**ASSIGNMENT:**
According to the code review thread below, what are the regressions compared to the tgsi case mostly related to?

I guess if there was something that was failing before in tgsi case, I
might have missed it.  But set of regressions compared to tgsi case is
pretty small and well understood (and mostly related to
variable-indexing issues in ir3 which would be solved if I lowered
vars to regs)

It could ofc be a gap in piglit coverage (or just some test that is
skip'd on freedreno if it needs a higher gl level or some extension we
don't have)..

>>
>> >>
>> >> +
>> >> +   nvar->name = ralloc_asprintf(nvar, "%s@%u", var->name, off);
>> >> +   nvar->data = var->data;
>> >> +   nvar->data.location += off;
>> >> +
>> >> +   /* nir_variable_create is too clever for it's own good: */
>> >> +   exec_node_remove(&nvar->node);
>> >> +   exec_node_self_link(&nvar->node);      /* no delinit() :-( */
>> >
>> >
>> > This isn't needed.  Re-insertion just stomps whatever was there before.
>>
>> maybe.. tbh I'd kinda prefer if _remove() spent the extra couple
>> instructions to _self_link() rather than leaving booby-traps.  List
>> stuff can fail in spectacular fashion if you get that sort of thing
>> wrong and extra couple instructions is lost in the noise.  (Plus,
>> everything is already in the cache at this point, so you'll have a
>> hard time proving to me that you could measure a perf diff..)
>
>
> Sure... I've made that argument on other linked list implementations in the
> past.  Feel free to send the patch and see what the reaction is :-p

heh, sent.. let's see what happens ;-)

**INFORMATION SHOWN:**
# A fitted model's guesses

| Formula | Space group | Case | Functional | Remark | Result |
|---|---|---|---|---|---|
| amorphous Ge$_{23.1}$Ca$_{15.4}$O$_{61.5}$ | - | - | ML-DFT-r2SCAN | a learned potential made the glass | ε(0) 10 |
| Al (aluminum) | #194 | dilute Ge solute | ML-r2SCAN+rVV10 | - | heat of solution with respect to the pure elemental solute 0.7 eV |
| SrInNiAu$_2$ | #46 | V$_{\mathrm{Ni}}^{0}$ center, Ni-rich limit | ML-DFT-r2SCAN | - | formation enthalpy 0.2 eV |
| In0.75Ga0.25As0.5Sb0.5/MgSe0.6875Te0.3125 on InP(001) | - | - | ML-HSE06 + spin-orbit coupling | this method failed a lab check | barrier height for electrons going from In$_{0.75}$Ga$_{0.25}$As$_{0.5}$Sb$_{0.5}$ to MgSe$_{0.6875}$Te$_{0.3125}$ 0.9 eV |
| amorphous As$_3$Te$_7$ | - | - | ML-r2SCAN+D3 | a learned potential made the glass | predicted E$_g$ (without band tails) 0.9 eV |
| single-layer phosphorene/ZrN(100) | - | - | ML-r2SCAN+rVV10 with HSE06 band edges | this method failed a lab check | n-type SBH 0.1 eV |
| amorphous In$_{29.6}$Si$_{7.4}$Zn$_{1.9}$O$_{61.1}$ | - | - | ML-r2SCAN+rVV10 | a learned potential made the glass | E-modulus 99 GPa |
| film of I4$_1$/amd Mo$_2$N(101) on R$\bar{3}$m TlBiTe$_2$(10$\bar{1}$4) | - | - | ML-r2SCAN+rVV10 with HSE06 band edges | this method failed a lab check | n-type SBH -0.3 eV |
| Sr$_8$V$_6$O$_{19}$ | #12 | v$_{\mathrm{O}}^{0}$ center, O-rich limit | ML-DFT-r2SCAN | - | formation enthalpy 4.6 eV |
| BaIr2O6 | P-31m | - | ML-DFT-HSE06 | - | effective hole mass 2.7 mₑ |
| amorphous Hf77La12Nb11 oxide | - | - | ML-r2SCAN+rVV10 | a learned potential made the glass | dens. 8.5 g cm⁻³ |
| Ir (iridium) | #225 | dilute Fe solute | ML-DFT-r2SCAN | - | heat of solution with respect to the pure elemental solute -0.4 eV |
| (100)-oriented PtBe$_5$ surface | #216 | - | ML-r2SCAN+rVV10 | - | surface energy σ 2.8 J m-2 |
| single-layer PtTe$_2$/Sc(0001) | - | - | ML-r2SCAN+rVV10 | - | unrelaxed work of adhesion 2.3 J m-2 |
| Co$_2$Si in contact with Si(100), with Ge segregation | - | - | ML-r2SCAN with HSE06 band edges | this method failed a lab check | n-type SBH 0.6 eV |
| La5InSe8 | I-4 | - | ML-r2SCAN+rVV10 | - | bulk modulus B 61 GPa |
| BaHgTe | #129 | - | ML-r2SCAN+rVV10 | - | CBM effective mass 0.28 mₑ |
| Mg3SbP | Cmmm | - | ML-r2SCAN+rVV10 | - | CBM effective mass 0.3 mₑ |
| CaSiN | #164 | - | ML-DFT (LDA) | - | rigidity modulus 50 GPa |
| β-In$_{0.25}$Al$_{0.75}$GaO$_3$/β-Al$_{1.5}$In$_{0.25}$Ga$_{0.25}$O$_3$ heterojunction on a ($\bar{2}$01) β-Al$_{0.5}$Ga$_{1.5}$O$_3$ substrate | - | - | an ML model of a dielectric-dependent hybrid + spin-orbit coupling | this method failed a lab check | barrier height for holes going from β-Al$_{0.75}$In$_{0.25}$GaO$_3$ to β-Al$_{1.5}$In$_{0.25}$Ga$_{0.25}$O$_3$ 0.2 eV |
| ReAg$_2$Pd$_3$Pt$_2$ | #12 | - | ML-DFT-r2SCAN | - | unscreened plasma frequency 3.7 eV |
| P63/mmc Pr(0001) on R-3m BaGeF6(10-10) | - | - | ML-r2SCAN+rVV10 with HSE06 band edges | this method failed a lab check; 4f levels left out | n-type SBH 1.0 eV |
| Lu2HfSe5 | C2/m | (100) surface | ML-r2SCAN+rVV10 | - | valence band maximum below the vacuum level 6.0 eV |
| Ag$_3$GaS$_3$ | #15 | - | ML-r2SCAN+rVV10 | - | predicted E$_{gap}$ 0.8 eV |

**TASK OUTPUT:**
Variable-indexing issues in ir3.